Aw yeah I love that song. Makes me think John Darnielle would have been a nice mate to have at school.

Cuellar

Also illustrates his creative process quite well. I was listening to some interview he was giving about one of his novels and the interviewer asked him how writing it compared to writing songs, and he said 'oh with songs it's very quick, this was totally different'. For someone so prolific I suppose it would have to be quick, but I still think it's quite amazing how he can just keep bashing out absolute winners.

Ferris

Let me die, surrounded by machines

https://m.youtube.com/watch?v=--ncbR_PS50

Got a bit of nice mid-00s over-production on it, which I really like.

DukeDeMondo

The new album, recorded on the old.boombox during lockdown, is absolutely wonderful. It's no All Hail West Texas, obviously, but it's wonderful to hear him sound like this again. He posted videos on youtube as the songs were being recorded, also. But the resulting record is an absolute joy.

Ferris

Isn't it good? I tried to get one of the physical tapes but wasn't quick enough. Will settle for the eventual vinyl release.

Old Thrashbarg

With everything going on, the new album managed to completely pass me by.

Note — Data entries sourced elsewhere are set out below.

DFT results

formula; space group; system; theory; remark; result; measured
NaS2Y; P2/m, no. 10; -; PBEsol; -; maximum zone-centre phonon frequency ω_max of the modelled cell 292.3 cm⁻¹; -
α-Ti; P63/mmc; -; r2SCAN; -; "density of states within about 0.2 eV of the Fermi energy 0.934 states/eV per atom; avg. Fermi velocity vF 3.111 10⁵ m/s; Drude ħω_p (rms average over x, y and z) 3.907 eV; intraband plasma frequency ωp (E ∥ ab) 3.849 eV; ħω_p,c 4.021 eV; mean ρ0 × λ over crystal directions 12.03 10⁻¹⁶ Ω m²"; plasma energy 2.52 eV (Drude fit by eye to infrared optical constants)
Ca4CdSe6Sr; C2/m, no. 12; (010)-plane biaxial strain: -1.2%; mBEEF; -; "energy difference ΔE with respect to the unstrained lattice 2.630 meV per atom; avg. in-plane stress (+ = tension) -1.375 GPa"; -
ordered ZnSe0.25Te0.75; Amm2, no. 38; -; AM05; doubtful: it includes the strain energy of another functional's geometry; ΔHf -0.46 eV per atom; -
Ag2AuSn; P3m1, no. 156; -; r2SCAN; -; "density of states within about 0.2 eV of the Fermi energy 0.301 states/eV per atom; avg. Fermi velocity vF 11.13 10⁵ m/s; second-order elastic constant C11 101.2 GPa; second-order elastic constant C12 79.68 GPa; second-order elastic constant C13 68.91 GPa; second-order elastic constant C33 122.5 GPa"; -
Co3Fe2Pt; P4mm, no. 99; -; r2SCAN; -; ΔHf -0.12 eV per atom; -
BaIrP2Rh; I-4m2, no. 119; -; PBEsol; -; "wavenumber of the lowest-lying optical phonon at the Brillouin zone centre (negative if imaginary) 79.27 cm⁻¹; basal-plane ρe-ph at 300 K 32.16 μΩ-cm; e-ph resistivity at 300 K (I ∥ c) 34.56 μΩ-cm; dimensionless electron–phonon coupling λel-ph 0.514; electron mean free path λ (300 K) 4.809 nm"; -
BiTaO4; I41/amd; -; PBEsol; without LO-TO splitting; ω_max(Γ) 890 cm⁻¹; -
ordered MgSe0.5S1.5; Pm, no. 6; -; r2SCAN; -; average volume per atom 21.6 Å^3/atom; -
GeZr2O6; Cm; -; rigid-ion Morse (force field); -; average volume per atom 12.4 Å^3/atom; -
3R-TaS2; R3m; -; r2SCAN+D3(BJ); without LO-TO splitting; ω_max(Γ) 407 cm⁻¹; TaS2 (2H, P63/mmc): highest zone-centre phonon 400 cm⁻¹ (Raman spectroscopy)
Al2Se2S; Cm; -; PET-MAD-S 1.6+D3(BJ) (machine-learned potential); -; "modulus of rigidity (Hill average) 24.75 GPa; Hill-averaged Young's modulus 62.80 GPa; maximum zone-centre phonon frequency ω_max of the modelled cell 501.3 cm⁻¹; enthalpy of mixing ΔH_mix from the P3m1 end members Al2Se3 and Al2S3 6.769 meV per atom; VRH Poisson's ratio 0.269"; -
ordered AlP0.6Sb0.4; I-4m2, no. 119; -; mTASK; -; effective mass of electrons 0.53 m₀; -
VIrGe; F-43m; -; PBE0-1/3; -; computed band-gap energy 2.57 eV; -
CuHfInNi; F-43m, no. 216; -; PBEsol; -; elastic-constant Debye temperature TD 306.2 K; -
Mn2AlB2 MAB phase; Cmmm; -; r2SCAN; -; wavenumber of the lowest-lying optical phonon at the Brillouin zone centre (negative if imaginary) 218.7 cm⁻¹; -
C2N2Ti3V; R-3m, no. 166; -; PBEsol; -; "second-order elastic constant C33 533.2 GPa; second-order elastic constant C44 222.4 GPa; VRH Poisson's ratio 0.218; longitudinal wave velocity of the polycrystalline aggregate 10.17 km s⁻¹; shear sound speed (polycrystalline) 6.107 km s⁻¹; elastic-constant Debye temperature TD 954.4 K"; -
Bi2CoO6; P-31m, no. 162; -; LDA; -; "density of states within about 0.2 eV of the Fermi energy 0.578 states/eV per atom; spin polarization near EF -95.20 %; largest atomic spin magnetic moment 2.567 Bohr magnetons"; -
Ir2MnTa; P4/mmm, no. 123; -; PBEsol+DMFT; -; "largest screened d-shell local moment in the paramagnetic phase 1.992 Bohr magnetons; highest instantaneous on-site magnetic moment of the d electrons 2.668 Bohr magnetons"; -
AlB3NAs3; Pm; -; PET-OMat-S (machine-learned potential); without LO-TO splitting; ω_max(Γ) 935 cm⁻¹; -
Pd2Si2TaTi; Amm2, no. 38; constrained to the TiTaNi2Si2 lattice; HISS+SOC; -; density of states within about 0.2 eV of the Fermi energy 0.384 states/eV per atom; -
ordered GaAs0.75P0.25; Amm2, no. 38; -; PBEsol; -; average volume per atom 23.2 Å^3/atom; -
Hf3PtAl3Si2; P-62m; -; MACE-MPA-0 (machine-learned potential); -; average volume per atom 16.8 Å^3/atom; -
Hg4SSe2Te; Pmm2, no. 25; -; LDA; doubtful: it includes the strain energy of another functional's geometry; ΔHf -0.19 eV per atom; -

Calculated properties

[DFT (r2SCAN)] In2CaP2 in P6_3/mmc: electronic part of the relative permittivity at the r²SCAN level = 10.02
[r2SCAN+U fit to orders, Monte Carlo] AgFeO2 in Pna21, transition: Néel: antiferromagnetic ordering temperature T_N by total-energy mapping = 671 K [lab value: AgFeO2 (phase not stated): Néel temperature 16 K (powder, onset of collinear spin density wave, mixed hexagonal and rhombohedral polytypes, Mössbauer)]
[r2SCAN+rVV10] SnCaN2 in R-3m: density ρ = 5.98 g/cm^3, energy relative to the most stable decomposition products = -132 meV per atom, cohesion energy = 4.52 eV atom⁻¹
[DFT (r2SCAN)] CoCuKSe2 in I-4m2: K0 = 36 GPa
[r2SCAN+U] B-site ordered inverse spinel nickel ferrite in P4_122: density ρ = 5.34 g/cm^3, energy relative to the most stable decomposition products = -32 meV per atom [lab value: NiFe2O4 (trevorite, Fd-3m): density 5.35 g/cm³]
[r2SCAN+rVV10] ScRbF4 in Cmcm: density ρ = 3.39 g/cm^3, cohesion energy = 5.34 eV atom⁻¹
[DFT (r2SCAN)] CoZnSe2 in P3m1: calculated minimum direct band gap = 1.33 eV
[DFT (r2SCAN)] V6Si2B in P-62m: density ρ = 5.60 g/cm^3, energy relative to the most stable decomposition products = 84 meV per atom, cohesion energy = 5.40 eV atom⁻¹, DOS at EF = 0.70 per eV per atom
[DD-r2SCANH with spin-orbit coupling] Bi2RbBrF6 in C2/m: energy by which the lowest direct gap exceeds the band gap with the DD-r2SCANH functional = 0.27 eV
[DFT (r2SCAN)] Al9Y2Ca4Li3 in R-3m: net magnetic moment μ = 0.00 μB/atom
[PBEsol, harmonic] bismuth oxyfluoride in Cccm: lowest zone-centre optic phonon wavenumber calculated with PBEsol (negative when imaginary) = -70 1/cm, highest zone-centre vibrational frequency in PBEsol neglecting LO–TO splitting = 753 1/cm, lowest phonon frequency at cell-doubling q-points (PBEsol, negative if imaginary) = -68 1/cm, PBEsol minimum phonon frequency ω_min (negative if imaginary, otherwise set to 0) = -70 1/cm, maximum phonon frequency (PBEsol) = 762 1/cm
[DFT (r2SCAN)] MgSO4 in I41/amd: net magnetic moment μ = 0.00 μB/atom
[r2SCAN+rVV10] copper hydroxyfluoride in P2_1: calculated band gap = 1.25 eV
[DFT (r2SCAN)] TiFeSiO5 in C2/c: largest atomic magnetic moment = 3.53 Bohr magnetons, magnetization = 0.00 T, energetic preference for ferromagnetism over the lowest-lying alternative ordering = -17 meV per magnetic atom
[DFT (r2SCAN)] Co2Fe3Zr in Imm2: cell volume per atom = 13.2 Å3/atom
[r2SCAN+D4] lithium bromide in R-3m: ΔEf = -1.70 eV atom⁻¹ [lab value: LiBr (cubic, Fm-3m): formation enthalpy -350 kJ/mol, or -1.81 eV/atom]
[DFT-PBE] Al2HfGe in I4/mmm: cell volume per atom = 17.3 Å3/atom
[DFT (r2SCAN)] Co8Ta3Si3 in Fm-3m: largest atomic magnetic moment = 1.20 Bohr magnetons, magnetization = 0.00 T, absolute spin polarisation at the Fermi level = 0.0 %, energetic preference for ferromagnetism over the lowest-lying alternative ordering = -48 meV per magnetic atom
[r2SCAN linear response] Fe4BaO7 in P6_3/m: energy width of the spin-wave dispersion from a linear-response (LR) calculation = 178 meV, Weiss temperature from linear-response exchange parameters = -1275 K, magnon velocity from linear response = 41.5 km/s
[DFT (r2SCAN)] Sr5Ba2I12 in P-3m1: net magnetic moment μ = 0.00 μB/atom
[DFT (r2SCAN)] AlTh2 in I4/mcm: net magnetic moment μ = 0.00 μB/atom
[hybrid DFT (HSE06)] AgRb2BSe4 in Cm: calculated band gap = 1.98 eV
[a switching path] ZnBeS2 in P3m1: intrinsic coercive field = 53.0 MV/cm
[r2SCAN+rVV10] V2NaF6 in C2/m: cell volume per atom = 12.5 Å3/atom
[r2SCANh] ReTiBa2O6 in P4/mmm: calculated band gap = 2.13 eV
[r2SCAN+rVV10] Cs2PdBr5 in P4/mmm: ΔEf = -1.28 eV atom⁻¹
[r2SCAN+rVV10] LuRbO2 in R-3m: modulus of rigidity (G) = 60 GPa, tensile modulus = 150 GPa
[r2SCAN+U] Na3Fe2PdO6 in C2/m: ΔEf = -1.56 eV atom⁻¹
[a learned potential, on a structure that the potential relaxed and DFT didn't] MnCO3 in C2/c: volume after relaxation with a machine-learning interatomic potential instead of DFT = 10.60 Å3/atom, energy of formation ΔEf from a machine-learned interatomic potential at the geometry optimized with that potential rather than DFT = -1.856 eV atom⁻¹, MLIP energy above competing phases (MLIP-relaxed structure, no DFT relaxation) = 37 meV per atom [lab value: MnCO3 (MgCO3 type, R-3c): formation enthalpy -895 kJ/mol (298 K); MnCO3 (R-3c): volume 10.28 Å³/atom (diffraction)]
[DFT (r2SCAN)] Mn2Co3Na5O10 in C2/m: net magnetic moment μ = 0.00 μB/atom
[G₀W₀@r2SCAN] vacancy-ordered double perovskite cesium hexachlorostannate: calculated direct–fundamental quasiparticle gap difference (G₀W₀, electron–hole interaction neglected) = 0.00 eV
[DFT-PBE] low-cristobalite aluminum phosphate in C222_1: cell volume per atom = 15.8 Å3/atom [lab value: AlPO4 (P3221): volume 12.88 Å³/atom (298 K, diffraction)]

Simulation summary

Within DFT-r2SCAN, orthorhombic Sr2YAlS5 in Cmc21 is found to have a spontaneous polarisation of 31.6 μC/cm², a switching barrier upper bound of 182 meV/atom, a polar well depth upper bound of 171 meV/atom, an ideal switching field upper bound of 97.1 MV/cm and a non-polar reference's energy above the crystal of 171 meV/atom.
MgZn4Se5 in P3m1 was studied in DFT-r2SCAN, where its spontaneous polarisation equals 56.8 μC/cm², its switching barrier upper bound equals 194 meV/atom, its polar well depth upper bound equals 139 meV/atom, its ideal switching field upper bound equals 62.3 MV/cm and its non-polar reference's energy above the crystal equals 139 meV/atom.
Within r2SCAN+rVV10, C13H11CdCl2NO5 in P21 is found to have a spontaneous polarisation of 1.8 μC/cm², a switching barrier upper bound of 2.6 meV/atom, a polar well depth upper bound of 2.6 meV/atom, an ideal switching field upper bound of 33.3 MV/cm and a non-polar reference's energy above the crystal of 2.6 meV/atom.
Within r2SCAN+rVV10, monoclinic C6H14O6 in P21 is found to have a spontaneous polarisation of 20.8 μC/cm², a switching barrier upper bound of 35.3 meV/atom, a polar well depth upper bound of 33.6 meV/atom, an ideal switching field upper bound of 111 MV/cm and a non-polar reference's energy above the crystal of 33.6 meV/atom.
Within DFT-r2SCAN, BaPtO3 in P63mc is found to have a spontaneous polarisation of 35.3 μC/cm², a switching barrier upper bound of 20.6 meV/atom, a polar well depth upper bound of 20.6 meV/atom, an ideal switching field upper bound of 9.2 MV/cm and a non-polar reference's energy above the crystal of 20.6 meV/atom.
Within DFT-r2SCAN, LiH2PO3 in Pna21 is found to have a spontaneous polarisation of 37.6 μC/cm², a switching barrier upper bound of 73.5 meV/atom, a polar well depth upper bound of 50.7 meV/atom, an ideal switching field upper bound of 118 MV/cm and a non-polar reference's energy above the crystal of 50.7 meV/atom.
Within DFT-r2SCAN, monoclinic MgHgS2 in Cm is found to have a spontaneous polarisation of 54.7 μC/cm², a switching barrier upper bound of 73.6 meV/atom, a polar well depth upper bound of 50.8 meV/atom, an ideal switching field upper bound of 27.6 MV/cm and a non-polar reference's energy above the crystal of 50.8 meV/atom.
Within DFT-r2SCAN, orthorhombic MoO3 in Pna21 is found to have a spontaneous polarisation of 5.7 μC/cm², a switching barrier upper bound of 0.3 meV/atom, a polar well depth upper bound of 0.3 meV/atom, an ideal switching field upper bound of 1.0 MV/cm and a non-polar reference's energy above the crystal of 0.3 meV/atom.
tetragonal WOBr4 in I4 was studied in r2SCAN+rVV10, where its spontaneous polarisation equals 20.1 μC/cm², its switching barrier upper bound equals 6.2 meV/atom, its polar well depth upper bound equals 6.2 meV/atom, its ideal switching field upper bound equals 3.0 MV/cm and its non-polar reference's energy above the crystal equals 6.2 meV/atom.
Sc2AlCrO6 in R3 was studied in r2SCAN+U, where its spontaneous polarisation equals 82.6 μC/cm², its switching barrier upper bound equals 79.0 meV/atom, its polar well depth upper bound equals 39.6 meV/atom, its ideal switching field upper bound equals 47.1 MV/cm and its non-polar reference's energy above the crystal equals 39.6 meV/atom.
Within DFT-r2SCAN, orthorhombic Sr2SmCu2GaO7 in Ima2 (remark: 4f levels left out) is found to have a spontaneous polarisation of 23.1 μC/cm², a switching barrier upper bound of 43.9 meV/atom, a polar well depth upper bound of 43.9 meV/atom, an ideal switching field upper bound of 36.3 MV/cm and a non-polar reference's energy above the crystal of 43.9 meV/atom.
Within DFT-r2SCAN, monoclinic V2O5 in Cc is found to have a spontaneous polarisation of 63.5 μC/cm², a switching barrier upper bound of 71.8 meV/atom, a polar well depth upper bound of 71.8 meV/atom, an ideal switching field upper bound of 24.5 MV/cm and a non-polar reference's energy above the crystal of 71.8 meV/atom.
Within r2SCAN+rVV10, Ba2InSbS5 in Cmc21 is found to have a spontaneous polarisation of 27.4 μC/cm², a switching barrier upper bound of 103 meV/atom, a polar well depth upper bound of 103 meV/atom, an ideal switching field upper bound of 51.1 MV/cm and a non-polar reference's energy above the crystal of 103 meV/atom.
Within DFT-r2SCAN, tetragonal Li2TaNbO6 in P4mm is found to have a spontaneous polarisation of 36.3 μC/cm², a switching barrier upper bound of 42.9 meV/atom, a polar well depth upper bound of 42.9 meV/atom, an ideal switching field upper bound of 26.2 MV/cm and a non-polar reference's energy above the crystal of 42.9 meV/atom.
Within DFT-r2SCAN, orthorhombic BaCuF4 in Cmc21 is found to have a spontaneous polarisation of 3.1 μC/cm², a switching barrier upper bound of 2.6 meV/atom, a polar well depth upper bound of 2.6 meV/atom, an ideal switching field upper bound of 15.1 MV/cm and a non-polar reference's energy above the crystal of 2.6 meV/atom.
Within DFT-r2SCAN, monoclinic YZrF7 in P21 is found to have a spontaneous polarisation of 0.0 μC/cm², a switching barrier upper bound of 0.3 meV/atom, a polar well depth upper bound of 0.3 meV/atom and a non-polar reference's energy above the crystal of 0.3 meV/atom.
Within DFT-r2SCAN, orthorhombic PbBi2Nb2O9 is found to have a spontaneous polarisation of 68.6 μC/cm², a switching barrier upper bound of 11.4 meV/atom, a polar well depth upper bound of 11.4 meV/atom, an ideal switching field upper bound of 2.9 MV/cm and a non-polar reference's energy above the crystal of 11.4 meV/atom.
rhombohedral InAlCr2O6 in R3 was studied in r2SCAN+U, where its spontaneous polarisation equals 92.1 μC/cm², its switching barrier upper bound equals 161 meV/atom, its ideal switching field upper bound equals 43.0 MV/cm and its non-polar reference's energy above the crystal equals 161 meV/atom.
Ca(BH4)2 in P42/m was studied in DFT-r2SCAN, where its spontaneous polarisation equals 0.0 μC/cm².
Within DFT-r2SCAN, orthorhombic Sr2MnZrS5 in Cmc21 is found to have a spontaneous polarisation of 29.8 μC/cm², a switching barrier upper bound of 41.0 meV/atom, a polar well depth upper bound of 41.0 meV/atom, an ideal switching field upper bound of 45.5 MV/cm and a non-polar reference's energy above the crystal of 41.0 meV/atom.
orthorhombic CaMg2MoN4 in Pmn21 was studied in DFT-r2SCAN, where its spontaneous polarisation equals 101 μC/cm², its switching barrier upper bound equals 125 meV/atom, its polar well depth upper bound equals 125 meV/atom, its ideal switching field upper bound equals 30.2 MV/cm and its non-polar reference's energy above the crystal equals 125 meV/atom.
Within r2SCAN+U, orthorhombic Zn(VO)2(PO4)2 in Fdd2 is found to have a spontaneous polarisation of 20.5 μC/cm² and a switching barrier upper bound of 8.7 meV/atom.
Sr3WN4 in Pmn21 was studied in DFT-r2SCAN, where its spontaneous polarisation equals 69.3 μC/cm², its switching barrier upper bound equals 234 meV/atom, its polar well depth upper bound equals 234 meV/atom, its ideal switching field upper bound equals 51.8 MV/cm and its non-polar reference's energy above the crystal equals 234 meV/atom.
orthorhombic GaO in Imm2 was studied in DFT-r2SCAN, where its spontaneous polarisation equals 77.4 μC/cm², its switching barrier upper bound equals 51.7 meV/atom, its polar well depth upper bound equals 36.7 meV/atom, its ideal switching field upper bound equals 29.1 MV/cm and its non-polar reference's energy above the crystal equals 36.7 meV/atom.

Got it yesterday and first impressions are that it's my favourite album of his for a good few years. Since Transcendental Youth maybe? Really looking forward to him being able to tour it.

Ferris

New album out Friday.

Oh looks like my signed preorder LP has only gone and arrived A DAY EARLY!

My record player is in storage so can't listen to it obviously, but you get my drift. It's exciting.

Jerzy Bondov

I'm enjoying Getting Into Knives a lot. It's at the mellower, more unfocused end of the Goats spectrum. Nice to have Pierre Chuvin and this in the same year. You can just enjoy the way this one sounds. Bell Swamp Connection is an early favourite.

I'm now going to say something potentially quite upsetting, which is that Picture of my Dress sounds like early Belle & Sebastian. It's really good, but it sounds like that to me.